As you have likely heard by now, Congress will spend significant time working on passing a new “jobs” bill in December. BCFC is working with members of Congress on amendment language for government agencies to utilize the private sector to the maximum extent practical, thus creating private sector jobs.
Whereas the original Stimulus bill passed earlier this year increased agency buildup of personnel (hiring of Federal employees) and other resources to compete with the private sector, Congress now has the opportunity to legislate a focus on private sector job stimulation. To help members of Congress make this argument, BCFC is compiling examples of Stimulus dollars having the opposite effect- exacerbating unemployment in the private sector, thus leading to the 10.2% unemployment rate.

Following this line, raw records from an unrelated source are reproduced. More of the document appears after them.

Relaxed structures: Co11IrPd12

A second Ir atom was put on Co sites at different distances from the first, in Ir-doped CoPd. All runs used one cell of 24 atoms, in which the atoms and the lattice relaxed.

Co11IrPd12 (P3m1), spin-polarized, relaxed in r2SCAN:
{"group": "P3m1", "cell": {"a": 5.347, "c": 12.865}, "sites": [["Co", "1b", "1/3", "2/3", 0.0757], ["Co", "1b", "1/3", "2/3", 0.4125], ["Co", "3d", 0.3319, 0.1659, 0.4117], ["Co", "3d", 0.3439, 0.1719, 0.0787], ["Co", "3d", 0.5014, 0.0027, 0.9291], ["Ir", "1a", 0, 0, 0.9315], ["Pd", "1a", 0, 0, 0.2433], ["Pd", "1a", 0, 0, 0.5747], ["Pd", "1b", "1/3", "2/3", 0.7637], ["Pd", "3d", 0.0005, 0.5002, 0.2448], ["Pd", "3d", 0.3351, 0.1675, 0.7599], ["Pd", "3d", 0.5, 0, 0.5753]]}

Co11IrPd12 (P3m1), spin-polarized, relaxed in PBEsol:
{"group": "P3m1", "cell": {"a": 5.305, "c": 12.701}, "sites": [["Co", "1b", "1/3", "2/3", 0.0768], ["Co", "1b", "1/3", "2/3", 0.4118], ["Co", "3d", 0.3328, 0.1664, 0.4113], ["Co", "3d", 0.3458, 0.1729, 0.079], ["Co", "3d", 0.5004, 0.0008, 0.9299], ["Ir", "1a", 0, 0, 0.9306], ["Pd", "1a", 0, 0, 0.2444], ["Pd", "1a", 0, 0, 0.5738], ["Pd", "1b", "1/3", "2/3", 0.7622], ["Pd", "3d", 0.0002, 0.5001, 0.5743], ["Pd", "3d", 0.0006, 0.5003, 0.2463], ["Pd", "3d", 0.3351, 0.1675, 0.7593]]}

Co5IrPd6 (Cm), close pair, spin-polarized, relaxed in r2SCAN:
{"group": "Cm", "cell": {"a": 9.274, "b": 5.359, "c": 12.97, "beta": 90.04}, "sites": [["Co", "2a", 0.1649, 0.5, 0.0722], ["Co", "2a", 0.3323, 0.5, 0.5864], ["Co", "2a", 0.3328, 0, 0.5861], ["Co", "2a", 0.3338, 0.5, 0.9235], ["Co", "4b", 0.0824, 0.2557, 0.9219], ["Co", "4b", 0.0842, 0.25, 0.587], ["Co", "4b", 0.4192, 0.2559, 0.0738], ["Ir", "2a", 0.1613, 0, 0.0734], ["Ir", "2a", 0.3381, 0, 0.9216], ["Pd", "2a", 0.1663, 0, 0.4253], ["Pd", "2a", 0.1664, 0, 0.7522], ["Pd", "2a", 0.1664, 0.5, 0.4248], ["Pd", "2a", 0.1671, 0.5, 0.7544], ["Pd", "2a", 0.3328, 0.5, 0.2383], ["Pd", "2a", 0.3339, 0, 0.2404], ["Pd", "4b", 0.0827, 0.2517, 0.2426], ["Pd", "4b", 0.4163, 0.2501, 0.4248], ["Pd", "4b", 0.4173, 0.2516, 0.7506]]}

Co5IrPd6 (Cm), close pair, spin-polarized, relaxed in PBEsol:
{"group": "Cm", "cell": {"a": 9.198, "b": 5.32, "c": 12.784, "beta": 90.03}, "sites": [["Co", "2a", 0.1654, 0, 0.9234], ["Co", "2a", 0.1662, 0.5, 0.5866], ["Co", "2a", 0.1688, 0, 0.5871], ["Co", "2a", 0.3343, 0, 0.0712], ["Co", "4b", 0.0812, 0.2446, 0.073], ["Co", "4b", 0.4159, 0.2469, 0.5874], ["Co", "4b", 0.4189, 0.2447, 0.9218], ["Ir", "2a", 0.1636, 0.5, 0.9212], ["Ir", "2a", 0.3363, 0.5, 0.0734], ["Pd", "2a", 0.1655, 0.5, 0.2416], ["Pd", "2a", 0.1667, 0, 0.239], ["Pd", "2a", 0.3332, 0, 0.4251], ["Pd", "2a", 0.3333, 0, 0.7538], ["Pd", "2a", 0.3335, 0.5, 0.4266], ["Pd", "2a", 0.3345, 0.5, 0.7506], ["Pd", "4b", 0.0833, 0.2483, 0.75], ["Pd", "4b", 0.0834, 0.2496, 0.4256], ["Pd", "4b", 0.4167, 0.2484, 0.2424]]}

Co5IrPd6 (P3m1), middle pair, spin-polarized, relaxed in r2SCAN:
{"group": "P3m1", "cell": {"a": 5.357, "c": 12.95}, "sites": [["Co", "1c", "2/3", "1/3", 0.4141], ["Co", "3d", 0.1635, 0.327, 0.0786], ["Co", "3d", 0.1679, 0.3357, 0.4128], ["Co", "3d", 0.3186, 0.1593, 0.9262], ["Ir", "1b", "1/3", "2/3", 0.929], ["Ir", "1c", "2/3", "1/3", 0.0753], ["Pd", "1b", "1/3", "2/3", 0.245], ["Pd", "1b", "1/3", "2/3", 0.5747], ["Pd", "1c", "2/3", "1/3", 0.764], ["Pd", "3d", 0.166, 0.332, 0.758], ["Pd", "3d", 0.3323, 0.1661, 0.2483], ["Pd", "3d", 0.3333, 0.1667, 0.5753]]}

Co5IrPd6 (P3m1), middle pair, spin-polarized, relaxed in PBEsol:
{"group": "P3m1", "cell": {"a": 5.318, "c": 12.771}, "sites": [["Co", "1c", "2/3", "1/3", 0.4136], ["Co", "3d", 0.1604, 0.3209, 0.0789], ["Co", "3d", 0.1677, 0.3355, 0.4124], ["Co", "3d", 0.3217, 0.1608, 0.9264], ["Ir", "1b", "1/3", "2/3", 0.9293], ["Ir", "1c", "2/3", "1/3", 0.0763], ["Pd", "1b", "1/3", "2/3", 0.2456], ["Pd", "1b", "1/3", "2/3", 0.574], ["Pd", "1c", "2/3", "1/3", 0.7622], ["Pd", "3d", 0.1661, 0.3322, 0.7579], ["Pd", "3d", 0.3321, 0.1661, 0.2497], ["Pd", "3d", 0.3335, 0.1667, 0.5744]]}

Co5IrPd6 (Cm), far pair, spin-polarized, relaxed in r2SCAN:
{"group": "Cm", "cell": {"a": 9.278, "b": 5.357, "c": 12.962, "beta": 90.06}, "sites": [["Co", "2a", 0.1612, 0.5, 0.924], ["Co", "2a", 0.1667, 0, 0.5874], ["Co", "2a", 0.167, 0, 0.9252], ["Co", "2a", 0.3346, 0, 0.0706], ["Co", "4b", 0.0823, 0.2513, 0.0711], ["Co", "4b", 0.4167, 0.2507, 0.588], ["Co", "4b", 0.4188, 0.241, 0.9221], ["Ir", "2a", 0.1669, 0.5, 0.5888], ["Ir", "2a", 0.3345, 0.5, 0.0689], ["Pd", "2a", 0.1662, 0.5, 0.2381], ["Pd", "2a", 0.167, 0, 0.235], ["Pd", "2a", 0.3329, 0, 0.7562], ["Pd", "2a", 0.3333, 0, 0.4239], ["Pd", "2a", 0.3335, 0.5, 0.7605], ["Pd", "2a", 0.3342, 0.5, 0.4214], ["Pd", "4b", 0.0828, 0.2488, 0.4206], ["Pd", "4b", 0.083, 0.2489, 0.7593], ["Pd", "4b", 0.4175, 0.2486, 0.2389]]}

Co5IrPd6 (Cm), far pair, spin-polarized, relaxed in PBEsol:
{"group": "Cm", "cell": {"a": 9.198, "b": 5.313, "c": 12.799, "beta": 90.03}, "sites": [["Co", "2a", 0.166, 0, 0.9295], ["Co", "2a", 0.332, 0, 0.0757], ["Co", "2a", 0.3383, 0, 0.4117], ["Co", "2a", 0.3393, 0.5, 0.0768], ["Co", "4b", 0.0812, 0.2575, 0.4112], ["Co", "4b", 0.0813, 0.2382, 0.078], ["Co", "4b", 0.4168, 0.2497, 0.93], ["Ir", "2a", 0.1651, 0.5, 0.9307], ["Ir", "2a", 0.3339, 0.5, 0.4109], ["Pd", "2a", 0.1661, 0.5, 0.5783], ["Pd", "2a", 0.1666, 0.5, 0.2398], ["Pd", "2a", 0.1668, 0, 0.5737], ["Pd", "2a", 0.1671, 0, 0.2468], ["Pd", "2a", 0.3329, 0, 0.7636], ["Pd", "2a", 0.3336, 0.5, 0.7619], ["Pd", "4b", 0.0827, 0.248, 0.7606], ["Pd", "4b", 0.417, 0.2485, 0.5791], ["Pd", "4b", 0.4172, 0.2482, 0.2415]]}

Should your firm, association or organization have examples of Stimulus money having been spent to ramp up in-house government capabilities by creating in-house commercial activities, hiring Federal employees to perform functions that could be performed by the private sector, buying equipment to support in-house functions that could be performed by the private sector, “in-sourcing” work that was previously contracted to private firms–all to unfairly compete with the private sector, then please e-mail such examples to BCFC Government Affairs Manager John “JB” Byrd.
This list of government spending to duplicate and compete with private sector enterprise needs to be exposed, and an amendment to the “jobs” bill is a prime opportunity to make this case for inclusion of a provision outlining utilization of the private sector.